I was going to write about the ongoing argument in the village about who is responsible for overhanging branches yesterday, but then my day was effectively consumed by having to console Annie, who arrived at 9.15 and didn't leave until she had to go and cook her husband's dinner.

For those who don't remember (and I had to ask Annie to confirm some of the details as well, so don't feel too bad), I met Annie when I was involved in the village newsletter and discovered that she had a houseful of small sticky children in her co-role of childminder.  So I was a little surprised that she should arrive during school hours sans children.  It transpired that this was the problem.

"It's all the fault of that Fiona Haggerty!" she said bitterly, not quite spraying biscuit crumbs over my now immaculately clean kitchen table.  "Bloody woman! How dare she?!"

Now I'm no fan of Fiona Haggerty so I'm all for other people being annoyed with her too, but I was curious as to how Fiona might have sabotaged Annie's childminding, so I asked what I thought was an innocent question.

"Sorry, I've been ill.  What's Fiona done?"

"What's she done?!  What's she bloody done?!" Apoplexy would be a good word to describe Annie's state.  "Only bloody gone and stolen all my bloody kids!  Bloody woman!  I could fucking kill her!  Pardon my French..."  This latter was added apologetically in response to my obviously shocked face.  If this level of language was standard, than Fiona would not need to do much to remove children from Annie's care.  However, once Annie had calmed down a bit (several chocolate biscuits later), she evolved into a more morose state and told me what had happened more clearly.  Fiona, it seems, has some sort of Norland Nanny type qualification and by finding out and then undercutting Annie's rates, has been able to persuade all but one of her former charges to defect.  Naturally the one remaining is allergy-queen Pippa, but she has just started at school so her mum has organised to collect her herself for the first week.  "It's so unfair.."  Annie muttered, more than once.

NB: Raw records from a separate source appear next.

With r²SCAN, we obtain for orthorhombic Li₂GeSiS₄ (#31) a Si–S nearest-neighbor distance of 2.11 angstrom, a Ge–S nearest-neighbor distance of 2.38 angstrom and a Li–S nearest-neighbor distance of 2.46 angstrom.
With r2SCAN+rVV10, we obtain for hexagonal Ba₂Sr₃Bi₃ (#193) a Sr–Bi nearest-neighbor distance of 3.35 angstrom and a Ba–Bi nearest-neighbor distance of 3.63 angstrom.
Calculations on monoclinic Na(CH₄ON₂)Cl·H₂O (#5) with r2SCAN+rVV10 yield an elastic stiffness C11 of 46.0 GPa, an elastic stiffness C12 of 14.6 GPa, an elastic stiffness C13 of 12.7 GPa, an elastic stiffness C22 of 27.6 GPa, an elastic stiffness C23 of 14.5 GPa and an elastic stiffness C33 of 31.2 GPa.
With r2SCAN+rVV10, we obtain for monoclinic Os₂OBr₈ (#12) a volume of 28.4 Å³/atom.
With r²SCAN, we obtain for Ni3RhIr2 (Fddd) a magnetization of 0.092 T and a spin polarisation P(EF) of 3 %.
With r2SCAN+rVV10, we obtain for Li2HgGa2I6 (P-1) a volume of 35.2 Å³/atom.
With r2SCAN+rVV10, we obtain for triclinic C₅H₈O₃S (#2) a C–H nearest-neighbor distance of 1.09 angstrom, a C–O nearest-neighbor distance of 1.21 angstrom and an O–S nearest-neighbor distance of 1.45 angstrom.
With r2SCAN+rVV10, we obtain for Po2Se3 (C2/m) a bandwidth of hyperbolic dispersion of 0.77 eV and an absorptive part ε2 of the interband dielectric function averaged from 800 to 2500 nm of 28.
With r²SCAN, we obtain for orthorhombic BaCa₁₀Mg₂ (#69) a ρλ along the worst axis of 25.8 ×10⁻¹⁶ Ω m².
Calculations on tetragonal Ba₂MgAu₄Si₃ (#115) with r²SCAN yield a formation energy of -0.54 eV/atom.
With r2SCAN+rVV10, we obtain for KIrCl6 (F-43m) a mean K Bader volume of 20.6 Å³, a mean Ir Bader volume of 13.4 Å³ and a mean Cl Bader volume of 28.6 Å³.
With r2SCAN+rVV10, we obtain for Tl3TbBi2Se6 (C2/m) an energy separation between the two highest valence bands of 0.76 eV.
With r²SCAN, we obtain for cubic Sr₄Rh₇P₆ (#229) a volume of 17.8 Å³/atom.
Calculations on orthorhombic BaSrMgSbAs (#36) with r2SCAN+rVV10 yield a magnitude of the Sr quadrupole coupling constant of 39.0 MHz, a maximum strontium nuclear quadrupole resonance (NQR) frequency of 6.46 MHz, a principal EFG component Vzz at the Mg site of 0.71 ×10²¹ V/m², an EFG asymmetry (Mg) of 0.97, a magnitude of the Mg quadrupole coupling constant of 3.41 MHz and a maximum magnesium nuclear quadrupole resonance (NQR) frequency of 0.908 MHz.
Calculations on monoclinic copper(II) hexafluorotitanate (#15) with HSE yield a calculated Eg of 4.60 eV.
With r²SCAN, we obtain for Cs2YCd3F12 (R-3m) an unscreened Drude ħω_p of 1.12 eV, a smallest principal value of unscreened ħω_p of 0.15 eV, a lowest-energy plasmon of 1.09 eV, a photon-energy span of the clear window above the plasmon of 0.52 eV, a solar absorptivity of the opaque material of 88 % and a VLT (10 nm film) of 96 %.
With r²SCAN, we obtain for trigonal AgPtIO₆ (#163) a calculated Eg of 1.14 eV.
Calculations on trigonal Cs₂NaRhBr₆ (#164) with r2SCAN+rVV10 yield a volume of 32.1 Å³/atom.
Calculations on orthorhombic Sc₃Pd₂Zn₉ (#71) with r²SCAN yield a formation energy of -0.44 eV/atom.
Calculations on tetragonal SrAg₂As₂ (#129) with r²SCAN yield an average QTAIM charge of Sr of 1.47 e, an average QTAIM charge of Ag of -0.08 e and an average QTAIM charge of As of -0.65 e.
Calculations on cubic BaSrCrSnO₆ (#216) with r2SCAN+U yield a pressure coefficient of the band gap dE_g/dP of 5.5 meV/GPa, a calculated dE_g/d ln V of -0.94 eV, a calculated derivative of the smallest direct gap with respect to ln V of -1.06 eV, a logarithmic derivative of the magnetic moment with respect to volume of 0.64 and a B of 172 GPa.
Calculations on monoclinic SrZrGeO₅ (#15) with r²SCAN yield a mh* (∥ c) of 0.38 mₑ and a hole effective mass along the b axis of 50 mₑ.
With r2SCAN+rVV10, we obtain for monoclinic CaAuScTe₃ (#11) an average QTAIM charge of Ca of 1.47 e, an average QTAIM charge of Au of -0.39 e, an average QTAIM charge of Sc of 1.69 e and an average QTAIM charge of Te of -0.93 e.
Calculations on orthorhombic KAuTe (#51) with r2SCAN+rVV10 yield a K 3p orbital occupancy per atom of 6.0, a centroid of the occupied K 3p PDOS (E_VBM = 0) of -14.43 eV, an Au 5d orbital occupancy per atom of 9.8, a centroid of the occupied Au 5d PDOS (E_VBM = 0) of -4.10 eV, a Te 5s orbital occupancy per atom of 1.8 and a centroid of the occupied Te 5s PDOS (E_VBM = 0) of -11.10 eV.
Calculations on triclinic CuP₁₀ (#2) with r2SCAN+rVV10 yield a calculated derivative of the smallest direct gap with respect to ln V of 1.88 eV and a B of 20.2 GPa.
With r²SCAN, we obtain for Sc5Mg2Pd2Pt (P4/mbm) a calculated Eg of 0.00 eV.
Calculations on Sc3Zn4Ga4 (Immm) with r²SCAN yield an elastic stiffness C44 of 41.6 GPa, an elastic stiffness C55 of 72.7 GPa and an elastic stiffness C66 of 68.9 GPa.
With r²SCAN, we obtain for cubic neodymium aluminate a B/G of 1.42, a speed of sound (longitudinal) of 7.84 km/s, a transverse elastic wave velocity vt of 4.72 km/s, a mean sound velocity vm of 5.22 km/s, a Debye temperature θD of 709 K and a κL,min of 2.0 W m⁻¹ K⁻¹.
With r2SCAN+rVV10, we obtain for C16H14BrNO2S2 (P-1) an average QTAIM charge of C of 0.14 e, an average QTAIM charge of H of 0.07 e, an average QTAIM charge of O of -1.15 e, an average QTAIM charge of N of -1.29 e, an average QTAIM charge of S of 0.19 e and an average QTAIM charge of Br of -0.08 e.
With r2SCAN+U, we obtain for monoclinic MnAlO(PO₄) (#14) an electron effective mass m* of 0.53 mₑ.
With r²SCAN, we obtain for CaRh2Al10 (Cmcm) a mean Ca Bader volume of 13.3 Å³, a mean Rh Bader volume of 34.9 Å³ and a mean Al Bader volume of 12.7 Å³.
Calculations on orthorhombic Cd₂PaNpO₈ (#65) with r²SCAN yield a mean Cd Bader volume of 14.4 Å³, a mean Pa Bader volume of 16.6 Å³, a mean Np Bader volume of 13.6 Å³ and a mean O Bader volume of 14.2 Å³.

Well, it might be unfair, but I'm pretty certain that the kids will be back.  I can't believe that Fiona will be any good as a child-minder, no matter what her qualifications are and no matter how chaotic Annie's house appears to be.  But it does explain what Fiona's been up to since being forced to back away from tormenting me with ridiculous rumours.

Which reminds me, Joe is back and writing upstairs (now that I've recovered from my food-poisoning) even though Alison has now been posted to Berlin and is only here at weekends, and today he showed up with a bunch of flowers for me.  "To say thank you for allowing me to invade your home," he said, somewhat sheepishly I thought, but perhaps he doesn't often buy flowers - he'd forgotten to remove the Tesco price tag from the side.  No matter, it's the thought that counts!